Solved! Go to Solution.
From the information provided, it is strange that your VM shows a larger disk than what you have configured. You could report this issue on issue tracker. Also you should reach the Support team for further assistance.
From the logs you have shared, I see you got two alerts of type type.googleapis.com/cloud_integrity.IntegrityEvent
.
On this Stack Overflow question, there is a review on a problem similar to yours:
This answer briefly explains the issue:
This seems to be a shielded VM with "integrity monitoring" enabled and most likely this is caused by an integrity validation failure.
This answer shows a command to solve the issue:
gcloud compute instances update INSTANCE_NAME --shielded-learn-integrity-policyInstance must be running and have Integrity Monitoring enabled.
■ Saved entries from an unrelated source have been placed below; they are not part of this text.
Relaxed structures from a DFT study of an O vacancy near the interface of Al2O3 on GaN(0001)

They can include metastable forms and reference structures, such as a clean host or a free molecule. Learned potentials proposed many of the starting structures, and made any amorphous part.

A periodic cell (Al52Ga75H4N75O78), relaxed in r2SCAN:
284
Lattice="11.4785 0 0 -0.4415 11.47 0 -0.3313 -0.3754 23.6772" pbc="T T T"
N 7.863 5.503 0.044
N 0.796 10.093 0.031
N 8.742 2.458 0.111
N 2.533 4.007 0.098
N 10.953 4.796 0.095
N 6.541 0.176 0.234
N 0.339 1.691 0.189
N 4.751 6.269 0.165
N 6.963 8.556 0.152
N 3.906 9.37 0.191
N 1.687 7.068 0.251
N 10.044 7.84 0.298
N 9.153 10.886 0.296
Ga 5.162 1.489 0.672
Ga 2.161 2.195 0.703
Ga 7.359 3.743 0.67
Ga 2.545 10.631 0.742
Ga 10.478 3.023 0.751
Ga 4.319 4.474 0.755
Ga 1.217 5.247 0.789
Ga 9.581 6.005 0.793
Ga 6.557 6.751 0.771
Ga 3.484 7.574 0.813
Ga 0.344 8.363 0.829
Ga 5.672 9.832 0.825
Ga 10.967 11.341 0.794
Ga 8.302 0.737 0.852
Ga 8.683 9.082 0.891
N 5.185 1.447 2.667
N 2.114 2.206 2.676
N 10.504 2.979 2.712
N 7.397 3.734 2.676
N 4.31 4.496 2.719
N 1.227 5.27 2.738
N 9.614 6.02 2.75
N 6.53 6.794 2.734
N 2.54 10.629 2.71
N 10.955 11.381 2.74
N 8.287 0.698 2.781
N 3.438 7.569 2.754
N 0.355 8.339 2.767
N 8.722 9.096 2.814
N 5.649 9.862 2.763
Ga 3.433 0.942 3.343
Ga 5.642 3.22 3.332
Ga 6.507 0.192 3.368
Ga 0.353 1.705 3.353
Ga 8.73 2.492 3.364
Ga 2.548 3.983 3.354
Ga 10.943 4.755 3.379
Ga 7.842 5.504 3.353
Ga 4.763 6.279 3.356
Ga 1.672 7.049 3.386
Ga 10.06 7.807 3.384
Ga 6.954 8.574 3.405
Ga 3.869 9.364 3.368
Ga 0.797 10.119 3.401
Ga 9.18 10.89 3.396
N 6.514 0.187 5.321
N 3.424 0.941 5.308
N 0.347 1.699 5.317
N 8.741 2.474 5.327
N 5.643 3.227 5.297
N 2.539 3.988 5.319
N 10.943 4.753 5.337
N 7.848 5.521 5.309
N 4.756 6.295 5.312
N 1.662 7.048 5.338
N 10.062 7.813 5.337
N 6.962 8.595 5.349
N 3.864 9.364 5.324
N 0.785 10.113 5.349
N 9.183 10.888 5.348
Ga 7.407 3.742 5.946
Ga 4.314 4.504 5.922
Ga 6.53 6.8 5.942
Ga 3.429 7.574 5.945
Ga 11.389 -0.077 5.989
Ga 8.284 0.686 5.96
Ga 5.184 1.452 5.953
Ga 2.104 2.206 5.971
Ga 10.509 2.969 5.975
Ga 1.224 5.266 5.981
Ga 9.611 6.029 5.957
Ga 0.343 8.327 5.982
Ga 8.744 9.096 5.967
Ga 5.63 9.876 5.962
Ga 2.545 10.636 5.978
N 8.281 0.673 7.918
N 5.171 1.455 7.908
N 2.097 2.205 7.939
N 10.518 2.959 7.94
N 7.413 3.744 7.899
N 4.314 4.516 7.87
N 9.607 6.028 7.908
N 6.539 6.819 7.887
N 3.421 7.584 7.895
N 0.345 8.322 7.939
N 8.761 9.096 7.918
N 5.624 9.888 7.915
N 2.534 10.64 7.935
N -0.078 -0.086 7.95
N 1.216 5.266 7.956
Ga 8.736 2.456 8.533
Ga 5.636 3.241 8.501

On this comment, there is an detailed explanation for this issue happening:
This issue occurs commonly after updating the machine's kernel. The Titan security chip that Google uses on most of its hardware finds that the Kernel is now different to the last baseline taken, and locks up the machine to protect it from any outside threats. The above command will resolve this by resetting that baseline to match your machine's current/new setup, and should keep the security chip happy, as it's now operating as expected.
See also:
Hello cristianrm,
Thank you for your response and the solutions provided.
I have tried this:
gcloud compute instances update INSTANCE_NAME --shielded-learn-integrity-policy
It cleared the integrity error but still the website is not displaying and I could not access the vm through ssh both from the desktop and console.
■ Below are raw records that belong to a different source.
Relaxed structures: Pb3Sn2S2Se3

In Pb3Sn2S2Se3, every Sn atom was replaced by Zn, Ge or Cd. Each began in the structure of Pb3Sn2S2Se3, and the atoms and the lattice relaxed within its symmetry.

Pb3Sn2S2Se3 (R3m), relaxed in vdW-DF3-opt1 (Quantum ESPRESSO):
{"group": "R3m", "cell": {"a": 4.234, "c": 51.867}, "sites": [["Pb", "3a", 0, 0, 0.0013], ["Pb", "3a", 0, 0, 0.1977], ["Pb", "3a", 0, 0, 0.3995], ["S", "3a", 0, 0, 0.4988], ["S", "3a", 0, 0, 0.7006], ["Se", "3a", 0, 0, 0.1017], ["Se", "3a", 0, 0, 0.2996], ["Se", "3a", 0, 0, 0.8999], ["Sn", "3a", 0, 0, 0.5995], ["Sn", "3a", 0, 0, 0.8013]]}

Pb3Sn2S2Se3 (R3m), relaxed in LC-ωPBE (our DFT code):
{"group": "R3m", "cell": {"a": 4.2, "c": 54.458}, "sites": [["Pb", "3a", 0, 0, 0.0021], ["Pb", "3a", 0, 0, 0.6035], ["Pb", "3a", 0, 0, 0.805], ["S", "3a", 0, 0, 0.2963], ["S", "3a", 0, 0, 0.4977], ["Se", "3a", 0, 0, 0.0973], ["Se", "3a", 0, 0, 0.6977], ["Se", "3a", 0, 0, 0.8958], ["Sn", "3a", 0, 0, 0.2015], ["Sn", "3a", 0, 0, 0.4031]]}

Pb3Sn2S2Se3 (R3m), relaxed in LDA (CP2K):
{"group": "R3m", "cell": {"a": 4.159, "c": 50.937}, "sites": [["Pb", "3a", 0, 0, 0.6004], ["Pb", "3a", 0, 0, 0.8019], ["Pb", "3a", 0, 0, 0.9983], ["S", "3a", 0, 0, 0.2996], ["S", "3a", 0, 0, 0.5014], ["Se", "3a", 0, 0, 0.1004], ["Se", "3a", 0, 0, 0.7004], ["Se", "3a", 0, 0, 0.8988], ["Sn", "3a", 0, 0, 0.1986], ["Sn", "3a", 0, 0, 0.4002]]}

Pb3Zn2S2Se3 (R3m), unstable to distortion according to a learned potential, relaxed in PBEsol (our DFT code) (doubtful: this method may have relaxed the cell to another structure than the given one):
{"group": "R3m", "cell": {"a": 3.995, "c": 49.875}, "sites": [["Pb", "3a", 0, 0, 0.1978], ["Pb", "3a", 0, 0, 0.4026], ["Pb", "3a", 0, 0, 0.9982], ["S", "3a", 0, 0, 0.4951], ["S", "3a", 0, 0, 0.7006], ["Se", "3a", 0, 0, 0.1089], ["Se", "3a", 0, 0, 0.2923], ["Se", "3a", 0, 0, 0.904], ["Zn", "3a", 0, 0, 0.5979], ["Zn", "3a", 0, 0, 0.8025]]}

Pb3Zn2S2Se3 (R3m), unstable to distortion according to a learned potential, relaxed in r2SCAN+rVV10 (our DFT code):
{"group": "R3m", "cell": {"a": 4.015, "c": 51.261}, "sites": [["Pb", "3a", 0, 0, 0.0036], ["Pb", "3a", 0, 0, 0.5992], ["Pb", "3a", 0, 0, 0.8038], ["S", "3a", 0, 0, 0.2972], ["S", "3a", 0, 0, 0.502], ["Se", "3a", 0, 0, 0.0935], ["Se", "3a", 0, 0, 0.705], ["Se", "3a", 0, 0, 0.8889], ["Zn", "3a", 0, 0, 0.2013], ["Zn", "3a", 0, 0, 0.4055]]}

Pb3Zn2S2Se3 (R3m), unstable to distortion according to a learned potential, relaxed in HSE06 (our DFT code):
{"group": "R3m", "cell": {"a": 4.052, "c": 53.953}, "sites": [["Pb", "3a", 0, 0, 0.1948], ["Pb", "3a", 0, 0, 0.3989], ["Pb", "3a", 0, 0, 0.9949], ["S", "3a", 0, 0, 0.5007], ["S", "3a", 0, 0, 0.7049], ["Se", "3a", 0, 0, 0.1129], ["Se", "3a", 0, 0, 0.2977], ["Se", "3a", 0, 0, 0.9087], ["Zn", "3a", 0, 0, 0.5913], ["Zn", "3a", 0, 0, 0.7952]]}

Pb3Zn2S2Se3 (R3m), unstable to distortion according to a learned potential, relaxed in LC-ωPBE (our DFT code):
{"group": "R3m", "cell": {"a": 3.985, "c": 57.012}, "sites": [["Pb", "3a", 0, 0, 0.0065], ["Pb", "3a", 0, 0, 0.6017], ["Pb", "3a", 0, 0, 0.806], ["S", "3a", 0, 0, 0.2932], ["S", "3a", 0, 0, 0.4976], ["Se", "3a", 0, 0, 0.0897], ["Se", "3a", 0, 0, 0.7009], ["Se", "3a", 0, 0, 0.8854], ["Zn", "3a", 0, 0, 0.2074], ["Zn", "3a", 0, 0, 0.4115]]}

Pb3Ge2S2Se3 (R3m), unstable to distortion according to a learned potential, relaxed in PBEsol (our DFT code):
{"group": "R3m", "cell": {"a": 4.089, "c": 50.771}, "sites": [["Ge", "3a", 0, 0, 0.1984], ["Ge", "3a", 0, 0, 0.4021], ["Pb", "3a", 0, 0, 0.0015], ["Pb", "3a", 0, 0, 0.5994], ["Pb", "3a", 0, 0, 0.803], ["S", "3a", 0, 0, 0.2986], ["S", "3a", 0, 0, 0.5023], ["Se", "3a", 0, 0, 0.0972], ["Se", "3a", 0, 0, 0.7039], ["Se", "3a", 0, 0, 0.8935]]}

Pb3Ge2S2Se3 (R3m), unstable to distortion according to a learned potential, relaxed in r2SCAN+rVV10 (our DFT code):
{"group": "R3m", "cell": {"a": 4.109, "c": 51.734}, "sites": [["Ge", "3a", 0, 0, 0.597], ["Ge", "3a", 0, 0, 0.8005], ["Pb", "3a", 0, 0, 0.1961], ["Pb", "3a", 0, 0, 0.3995], ["Pb", "3a", 0, 0, 0.9974], ["S", "3a", 0, 0, 0.499], ["S", "3a", 0, 0, 0.7024], ["Se", "3a", 0, 0, 0.1072], ["Se", "3a", 0, 0, 0.2973], ["Se", "3a", 0, 0, 0.9037]]}

Pb3Ge2S2Se3 (R3m), unstable to distortion according to a learned potential, relaxed in HSE06 (our DFT code):
{"group": "R3m", "cell": {"a": 4.125, "c": 52.388}, "sites": [["Ge", "3a", 0, 0, 0.1999], ["Ge", "3a", 0, 0, 0.4034], ["Pb", "3a", 0, 0, 0.0032], ["Pb", "3a", 0, 0, 0.6011], ["Pb", "3a", 0, 0, 0.8044], ["S", "3a", 0, 0, 0.2971], ["S", "3a", 0, 0, 0.5004], ["Se", "3a", 0, 0, 0.0958], ["Se", "3a", 0, 0, 0.7022], ["Se", "3a", 0, 0, 0.8925]]}

Pb3Ge2S2Se3 (R3m), unstable to distortion according to a learned potential, relaxed in LC-ωPBE (our DFT code):
{"group": "R3m", "cell": {"a": 4.056, "c": 54.499}, "sites": [["Ge", "3a", 0, 0, 0.201], ["Ge", "3a", 0, 0, 0.4044], ["Pb", "3a", 0, 0, 0.0047], ["Pb", "3a", 0, 0, 0.6025], ["Pb", "3a", 0, 0, 0.8056], ["S", "3a", 0, 0, 0.2958], ["S", "3a", 0, 0, 0.4989], ["Se", "3a", 0, 0, 0.0947], ["Se", "3a", 0, 0, 0.7009], ["Se", "3a", 0, 0, 0.8915]]}

Pb3Cd2S2Se3 (R3m), relaxed in PBEsol (our DFT code):
{"group": "R3m", "cell": {"a": 4.128, "c": 50.305}, "sites": [["Cd", "3a", 0, 0, 0.599], ["Cd", "3a", 0, 0, 0.8022], ["Pb", "3a", 0, 0, 0.198], ["Pb", "3a", 0, 0, 0.4013], ["Pb", "3a", 0, 0, 0.9999], ["S", "3a", 0, 0, 0.4966], ["S", "3a", 0, 0, 0.7004], ["Se", "3a", 0, 0, 0.1052], ["Se", "3a", 0, 0, 0.2956], ["Se", "3a", 0, 0, 0.9018]]}

Pb3Cd2S2Se3 (R3m), relaxed in vdW-DF3-opt1 (Quantum ESPRESSO):
{"group": "R3m", "cell": {"a": 4.141, "c": 50.488}, "sites": [["Cd", "3a", 0, 0, 0.1978], ["Cd", "3a", 0, 0, 0.401], ["Pb", "3a", 0, 0, 0], ["Pb", "3a", 0, 0, 0.5988], ["Pb", "3a", 0, 0, 0.802], ["S", "3a", 0, 0, 0.2996], ["S", "3a", 0, 0, 0.5033], ["Se", "3a", 0, 0, 0.0983], ["Se", "3a", 0, 0, 0.7042], ["Se", "3a", 0, 0, 0.895]]}

Pb3Cd2S2Se3 (R3m), relaxed in r2SCAN+rVV10 (our DFT code):
{"group": "R3m", "cell": {"a": 4.145, "c": 50.774}, "sites": [["Cd", "3a", 0, 0, 0.1978], ["Cd", "3a", 0, 0, 0.401], ["Pb", "3a", 0, 0, 0.0001], ["Pb", "3a", 0, 0, 0.5987], ["Pb", "3a", 0, 0, 0.8019], ["S", "3a", 0, 0, 0.2996], ["S", "3a", 0, 0, 0.5033], ["Se", "3a", 0, 0, 0.0983], ["Se", "3a", 0, 0, 0.7043], ["Se", "3a", 0, 0, 0.895]]}

Pb3Cd2S2Se3 (R3m), relaxed in HSE06 (our DFT code):
{"group": "R3m", "cell": {"a": 4.168, "c": 50.962}, "sites": [["Cd", "3a", 0, 0, 0.1978], ["Cd", "3a", 0, 0, 0.4009], ["Pb", "3a", 0, 0, 0.0001], ["Pb", "3a", 0, 0, 0.5987], ["Pb", "3a", 0, 0, 0.8019], ["S", "3a", 0, 0, 0.2997], ["S", "3a", 0, 0, 0.5033], ["Se", "3a", 0, 0, 0.0983], ["Se", "3a", 0, 0, 0.7042], ["Se", "3a", 0, 0, 0.8951]]}

Pb3Cd2S2Se3 (R3m), relaxed in LC-ωPBE (our DFT code):
{"group": "R3m", "cell": {"a": 4.126, "c": 50.632}, "sites": [["Cd", "3a", 0, 0, 0.1971], ["Cd", "3a", 0, 0, 0.4005], ["Pb", "3a", 0, 0, 0], ["Pb", "3a", 0, 0, 0.5981], ["Pb", "3a", 0, 0, 0.8015], ["S", "3a", 0, 0, 0.3001], ["S", "3a", 0, 0, 0.5038], ["Se", "3a", 0, 0, 0.0987], ["Se", "3a", 0, 0, 0.7051], ["Se", "3a", 0, 0, 0.8951]]}

Pb3Cd2S2Se3 (R3m), relaxed in LDA (CP2K):
{"group": "R3m", "cell": {"a": 4.09, "c": 49.572}, "sites": [["Cd", "3a", 0, 0, 0.198], ["Cd", "3a", 0, 0, 0.4008], ["Pb", "3a", 0, 0, 0.599], ["Pb", "3a", 0, 0, 0.8019], ["Pb", "3a", 0, 0, 0.9997], ["S", "3a", 0, 0, 0.2996], ["S", "3a", 0, 0, 0.5032], ["Se", "3a", 0, 0, 0.0985], ["Se", "3a", 0, 0, 0.7038], ["Se", "3a", 0, 0, 0.8955]]}

Pb3Zn2S2Se3 (R3m), held on the lattice of Pb3Sn2S2Se3, relaxed in r2SCAN (our DFT code):
{"group": "R3m", "cell": {"a": 4.267, "c": 52.259}, "sites": [["Pb", "3a", 0, 0, 0.1943], ["Pb", "3a", 0, 0, 0.3985], ["Pb", "3a", 0, 0, 0.995], ["S", "3a", 0, 0, 0.5017], ["S", "3a", 0, 0, 0.7058], ["Se", "3a", 0, 0, 0.1135], ["Se", "3a", 0, 0, 0.2991], ["Se", "3a", 0, 0, 0.9093], ["Zn", "3a", 0, 0, 0.5894], ["Zn", "3a", 0, 0, 0.7933]]}

Pb3Zn2S2Se3 (R3m), held on the lattice of Pb3Sn2S2Se3, relaxed in PBEsol (our DFT code):
{"group": "R3m", "cell": {"a": 4.213, "c": 51.62}, "sites": [["Pb", "3a", 0, 0, 0.1948], ["Pb", "3a", 0, 0, 0.3988], ["Pb", "3a", 0, 0, 0.9953], ["S", "3a", 0, 0, 0.5008], ["S", "3a", 0, 0, 0.7048], ["Se", "3a", 0, 0, 0.113], ["Se", "3a", 0, 0, 0.2978], ["Se", "3a", 0, 0, 0.9088], ["Zn", "3a", 0, 0, 0.591], ["Zn", "3a", 0, 0, 0.7948]]}

Pb3Zn2S2Se3 (R3m), held on the lattice of Pb3Sn2S2Se3, relaxed in r2SCAN+rVV10 (our DFT code):
{"group": "R3m", "cell": {"a": 4.242, "c": 51.966}, "sites": [["Pb", "3a", 0, 0, 0.1946], ["Pb", "3a", 0, 0, 0.3988], ["Pb", "3a", 0, 0, 0.9952], ["S", "3a", 0, 0, 0.5013], ["S", "3a", 0, 0, 0.7054], ["Se", "3a", 0, 0, 0.1132], ["Se", "3a", 0, 0, 0.2985], ["Se", "3a", 0, 0, 0.909], ["Zn", "3a", 0, 0, 0.5901], ["Zn", "3a", 0, 0, 0.794]]}

Pb3Zn2S2Se3 (R3m), held on the lattice of Pb3Sn2S2Se3, relaxed in HSE06 (our DFT code):
{"group": "R3m", "cell": {"a": 4.261, "c": 52.251}, "sites": [["Pb", "3a", 0, 0, 0.1943], ["Pb", "3a", 0, 0, 0.3983], ["Pb", "3a", 0, 0, 0.995], ["S", "3a", 0, 0, 0.5019], ["S", "3a", 0, 0, 0.7058], ["Se", "3a", 0, 0, 0.1133], ["Se", "3a", 0, 0, 0.2992], ["Se", "3a", 0, 0, 0.9092], ["Zn", "3a", 0, 0, 0.5896], ["Zn", "3a", 0, 0, 0.7934]]}

Pb3Zn2S2Se3 (R3m), held on the lattice of Pb3Sn2S2Se3, relaxed in LC-ωPBE (our DFT code):
{"group": "R3m", "cell": {"a": 4.2, "c": 54.455}, "sites": [["Pb", "3a", 0, 0, 0.006], ["Pb", "3a", 0, 0, 0.602], ["Pb", "3a", 0, 0, 0.8062], ["S", "3a", 0, 0, 0.2924], ["S", "3a", 0, 0, 0.4966], ["Se", "3a", 0, 0, 0.0897], ["Se", "3a", 0, 0, 0.6996], ["Se", "3a", 0, 0, 0.8854], ["Zn", "3a", 0, 0, 0.2091], ["Zn", "3a", 0, 0, 0.4131]]}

Permission denied (publickey).
(gcloud.compute.ssh) [/usr/bin/ssh] exited with return code [255]
I ran the ssh trouble shoot and one of the suggestion I got is possibly the disk has ran out of space. I checked the disk it was 77% used and I increased it but the percentage use still remain 77% despite increase in disk size.
still I can't view the website and ssh access is still denied.
From the console, I troubleshoot ssh access and it return
VM - ok
network- ok
user permission: OK
buts till can't access by ssh.
This is the disk after I increased from 10G to 25G, not to sure about the details in the in the screen shot because it reads 60G.
sudo df -T
sudo lsblk
From the information provided, it is strange that your VM shows a larger disk than what you have configured. You could report this issue on issue tracker. Also you should reach the Support team for further assistance.
Thank you, much appreciated.
I was able to access support and I worked with them to resolve the problem. The solution being that, I had to delete and start all over as I could not access the vm to retrieve the website files. Since the website was a migration from physical host to the clouds, I still have the files for reuse.
It was a good learning experience and I learnt to create snapshots of my VM for backup and I also learn about the process of how I can retrieving files vm when they become inaccessible like I experienced.